**EXERCISE REQUIREMENTS**
Quote the listing below word for word, stopping after the line that contains "PBE run on ordered".

**STORED DATA**
PET-OMat-S (machine-learned potential) run on WMoS4, sheet, +2% uniaxial strain in its plane, at right angles to a shortest lattice vector finished: lowest optical phonon at the zone centre (negative if imaginary) = 139.0 cm⁻¹
PET-OMat-S (machine-learned potential) run on Fe6PdPt in P4/mmm finished: lowest optical phonon at the zone centre (negative if imaginary) = 87.99 cm⁻¹
PBEsol run on ordered Mg0.25Zn0.75O in P3m1, #156, under uniaxial strain of +3% in the [0001] direction finished: lowest optical phonon at the zone centre (negative if imaginary) = 75.25 cm⁻¹
PBE run on ordered Ga0.5Al0.5P in P3m1, #156 finished: lowest optical phonon at the zone centre (negative if imaginary) = 90.05 cm⁻¹
PBEsol run on GeHfO4 in Cmmm, #65 finished: lowest optical phonon at the zone centre (negative if imaginary) = 132.1 cm⁻¹, mean electronic relative permittivity = 4.686, long-wavelength refractive index (mean over directions) = 2.165
PET-OMat-S (machine-learned potential) run on Hf2ZrNiSi4 in Pm, #6 finished: lowest optical phonon at the zone centre (negative if imaginary) = 87.65 cm⁻¹
PBE run on cubic perovskite lead metagermanate finished: lowest optical phonon at the zone centre (negative if imaginary) = 58.94 cm⁻¹
MACE-MPA-0 (machine-learned potential) run on sodium lanthanum titanate (NaLaTi2O6) in P4/mmm, #123 finished: lowest optical phonon at the zone centre (negative if imaginary) = -40.25 cm⁻¹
Q: What does HISS give for NaCl-type InTe (remark: without LO-TO splitting)?
A: The highest optical phonon frequency at Γ is 75 cm-1.

Q: What does PBEsol give for LaTi2PdRh in I4mm (remark: without LO-TO splitting)?
A: The highest optical phonon frequency at Γ is 270 cm-1.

DFT results

Calculations on the Bi_Y defect in scheelite-type YVO4 (with 12.5% bismuth) with hybrid DFT (HSE06) yield a theoretical widest band gap in the vicinity of the Fermi level of 3.995 eV and a theoretical occupied-unoccupied gap of 3.995 eV. Experimentally, undoped YVO4 (I41/amd) has a band gap of 3.8 eV.

Calculations on a neutral Sn-on-Sr antisite (7-fold site) in Sr2SnS3Se (Ama2) (28-atom cell) with DFT-PBEsol yield a theoretical widest band gap in the vicinity of the Fermi level of 1.956 eV and a theoretical occupied-unoccupied gap of 1.956 eV.

With hybrid DFT (HSE06), we obtain for AgVF6 (R-3) (remark: doubtful: it relaxed to a cell whose proportions differ from the given one's by over 8%) a theoretical widest band gap in the vicinity of the Fermi level of 2.831 eV and a theoretical occupied-unoccupied gap of 2.831 eV.

With hybrid DFT (HSE06), we obtain for a neutral Ga-on-In antisite in CdInGaSe2Te2 (C2) (35-atom cell) a theoretical widest band gap in the vicinity of the Fermi level of 1.760 eV and a theoretical occupied-unoccupied gap of 1.760 eV.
formula	space group	method	remark	formation energy [eV/atom]
FeAu7	I4/mmm	SevenNet-0 (machine-learned potential)	-	0.1
Ga5N2As3	No. 160	SCAN+rVV10	doubtful: it includes the strain energy of another functional's geometry	-0.1
Hf3SrBa2O9	No. 123	SevenNet-0 (machine-learned potential)	-	-3.4
BiAlSe	No. 62	PBEsol+D3	doubtful: it includes the strain energy of another functional's geometry	-0.4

DFT results

Within HSEsol, a neutral P-site vacancy (site 1 of 3) in TaNb5As3P3 (space group #44) (48-atom supercell) is found to have a density of states within about 0.4 eV of the Fermi level of 0.224 states/eV per atom.

Within PBEsol, Zr2N2O (space group I4/mmm) is found to have a calculated widest gap near the Fermi level of 1.537 eV and a calculated gap between filled and empty levels of 1.537 eV.

Within rev-vdW-DF2, Ti2TaGe6 (space group #21) is found to have a density of states within about 0.2 eV of the Fermi level of 0.339 states/eV per atom.

PtPdIn (space group C2/m) was studied in BLYP, where its density of states within about 0.2 eV of the Fermi level equals 0.312 states/eV per atom.

Al2AsSb (space group Cm) was studied in r2SCAN, where its density of states within about 0.4 eV of the Fermi level equals 0.271 states/eV per atom.

Within MACE-MPA-0 (machine-learned potential), Cu2CdGeS4 (space group #121) is found to have a shear modulus (Hill average) of 24.69 GPa, a Young's modulus (Hill average) of 65.69 GPa, an elastic constant C11 of 89.88 GPa, an elastic constant C12 of 59.63 GPa, an elastic constant C13 of 52.70 GPa and an elastic constant C33 of 75.90 GPa.

A (100)-oriented film of Rb2MgHF3 (t_film ≈ 10 Å, surface ∥ parent {100}_tet, Cs replacing the outermost Rb) was studied in WC, where its ionization potential equals 4.00 eV.

Within r2SCAN, a (10-10)-oriented Ti2CuAl3 surface (space group #194) (film thickness 13.3 Å) is found to have a net moment of 0.30 μB per atom.

Sb substituting for Ti in L12 TiPd3 (space group Pm-3m) (1 in 8) was studied in r2SCAN, where its substitution energy equals 1.22 eV.

HfMo3 (space group Immm) was studied in r2SCAN, where its volume equals 16.8 Å³ per atom.

a (100)-oriented Mg2C3 surface (space group #12) (film thickness 14.0 Å) was studied in PBEsol, where its electron affinity equals 3.26 eV.

Within HSEsol, a (100)-oriented SrCoSi surface (space group #129) (film thickness 5.8 Å) is found to have a calculated band gap of 0.00 eV.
Task: estimate the r2SCAN+rVV10 result for BF3 adsorbed on fluorinated wurtzite ZnO(10-10), with 11.9 F per nm² (coverage 0.75 per nm², intact) (remark: the surface is metastable, as it has a lower form).
Answer: shortest F-Zn bond length between adsorbate and surface 2.17 Å, shortest B-O bond length between adsorbate and surface 1.50 Å and largest change in B–F bond distance upon adsorption 0.101 Å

DFT results

Task: estimate the SevenNet-l3i5 (machine-learned potential) result for NiCu5Sn2 in Pmm2.
Answer: lowest optical phonon at the zone centre (negative if imaginary) 73.11 cm⁻¹

Q: What does DFT (LDA) give for Sn2CdO3 in Pmn21, #31 (remark: doubtful: it includes the strain energy of another functional's geometry)?
A: The energy of formation is -1.20 eV per atom.

Task: estimate the DFT-r2SCAN result for La3O4At in P4/mmm, #123.
Answer: onset of strong absorption (10 per μm) 4.425 eV, reflectance at 589 nm 14.76 %, refractive index at 589 nm 2.248, extinction coefficient at 589 nm 0.000, refractive index at 193 nm 2.194 and extinction coefficient at 193 nm 1.581

Q: What does DFT-r2SCAN give for Mg5ZnS4TeSe in Pm, #6?
A: The mean distance from the Mg site to its 4 nearest neighbours is 2.517 Å.

Q: What does PET-OMAD-S (machine-learned potential) give for Hf5TiRh8In2 in P2/m, #10 ((100) plane strained biaxially by +2.4%, remaining dimensions unchanged)?
A: The energy relative to the unstrained cell is 20.29 meV/atom and the mean in-plane stress, positive in tension is 7.655 GPa.

Q: What does DFT-r2SCAN give for TiRuAl5 in P4/mmm, #123 ((001) plane strained biaxially by -3%, remaining dimensions unchanged)?
A: The density of states within about 0.2 eV of the Fermi level is 0.341 states/eV per atom, the energy relative to the unstrained cell is 27.26 meV/atom and the mean in-plane stress, positive in tension is -9.549 GPa.

Task: estimate the SevenNet-l3i5 (machine-learned potential) result for manganese germanium nitride in P63/mmc, #194.
Answer: elastic constant C44 69.65 GPa, Poisson's ratio (Hill average) 0.301, longitudinal speed of sound in a polycrystal 5.553 km/s, transverse speed of sound in a polycrystal 2.966 km/s and elastic Debye temperature 440.7 K

Task: estimate the RPA@r2SCAN result for AsSb in P21/m, #11.
Answer: energy relative to the C2/m structure 61.36 meV/atom

Task: estimate the AM05 result for Sc2VPO8 in I-4m2 (at 6 GPa).
Answer: mean electron mass 1.42 electron masses

Task: estimate the DFT-r2SCAN result for BaAg2SnSSe3 in Cm, #8.
Answer: mean distance from the Sn site to its 4 nearest neighbours 2.502 Å

Q: What does DFT-r2SCAN give for In2Ga3P5 in Imm2, #44 (-1.6% biaxial strain parallel to (100))?
A: The hole mass (harmonic mean over directions) is 0.241 m_e, the energy relative to the unstrained cell is 6.196 meV/atom and the mean in-plane stress, positive in tension is -2.817 GPa.

Q: What does DFT-PBEsol give for TiFe2In in P4/mmm?
A: The density of states within about 0.2 eV of the Fermi level is 0.932 states/eV per atom, the mean Fermi velocity is 1.681 10⁵ m/s, the spin polarisation near the Fermi level is -76.28 %, the largest spin moment on one atom is 0.770 μB, the magnetocrystalline anisotropy (positive for an easy axis) is -0.024 meV/atom and the magnetocrystalline anisotropy per volume (positive for an easy axis) is -0.279 MJ/m³.

Task: estimate the DFT-PBEsol result for CoNiGeSi in Pm, #6.
Answer: volume 12.2 Å³ per atom

Task: estimate the TM result for Fe2CoNiB4 in Pm, #6 (ordered Pm structure).
Answer: net moment 0.23 μB per atom

Q: What does DFT-PBEsol give for BaVNiP2 in I-4m2, #119 (+2% biaxial strain parallel to (001))?
A: The net moment is 0.19 μB per atom.

Task: estimate the r2SCAN+rVV10 result for C4H12Br4FeAs in F-43m, #216 (pressurized to 3 GPa).
Answer: net moment 0.23 μB per atom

1. ZrTi2N3 (space group Immm): PBE bulk modulus B0 258 GPa
2. Y2Sc2InN5 (110) surface (space group I4/mmm), 7.1 Å slab: LDA CBM depth below vacuum 3.08 eV
3. LaBi2FeO6 (space group R3): revTPSS largest atomic spin magnetic moment 3.968 Bohr magnetons
4. defect chalcopyrite CdAl2Se4 (space group I-4): r²SCAN highest Γ-point phonon frequency of the simulation cell 372.8 1/cm
5. AgCuAl2 (space group Imm2): PBE (remark: without LO-TO splitting) ω_max(Γ) 313 1/cm
6. Cu3Sn (0001) surface (space group P6_3/mmc), 6.4 Å slab: vdW-DF-cx electronic density of states near the Fermi level (within about 0.2 eV) 0.381 states/eV per atom
7. Ga2PAs (space group Pmn21): HSE06@PBE theoretical electronic band gap 1.69 eV [measured: Ga2PAs (alloy, F-43m): band gap 2.0 eV (300 K)]
8. GaBi, (110) slab, ≈13 Å thick, Bi → Sb substitution at the outermost Bi sites: rVV10 (remark: doubtful) work function φ 4.43 eV
9. NiSe (space group P4/nmm), two-dimensional crystal, 3-layer-thick film: LDA work function φ 4.76 eV
10. Al3In3WO12 (space group R3): PBEsol (remark: doubtful: it includes the strain energy of another functional's geometry) energy relative to the composition-weighted average of In6WO12 and Al6WO12 in their R-3 forms 50.21 meV/atom
11. BaGa2As2 (010) surface (space group P2_1/c), 5.1 Å slab: PET-MAD-S 1.6+D3(BJ) (machine-learned potential) surface energy per unit area 0.82 J m⁻²
12. BN (space group P-6m2), two-dimensional crystal, 5-layer-thick film: PBE valence band maximum below the vacuum level 5.74 eV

**RESULT OF THE TASK**
PET-OMat-S (machine-learned potential) run on WMoS4, sheet, +2% uniaxial strain in its plane, at right angles to a shortest lattice vector finished: lowest optical phonon at the zone centre (negative if imaginary) = 139.0 cm⁻¹
PET-OMat-S (machine-learned potential) run on Fe6PdPt in P4/mmm finished: lowest optical phonon at the zone centre (negative if imaginary) = 87.99 cm⁻¹
PBEsol run on ordered Mg0.25Zn0.75O in P3m1, #156, under uniaxial strain of +3% in the [0001] direction finished: lowest optical phonon at the zone centre (negative if imaginary) = 75.25 cm⁻¹
PBE run on ordered Ga0.5Al0.5P in P3m1, #156 finished: lowest optical phonon at the zone centre (negative if imaginary) = 90.05 cm⁻¹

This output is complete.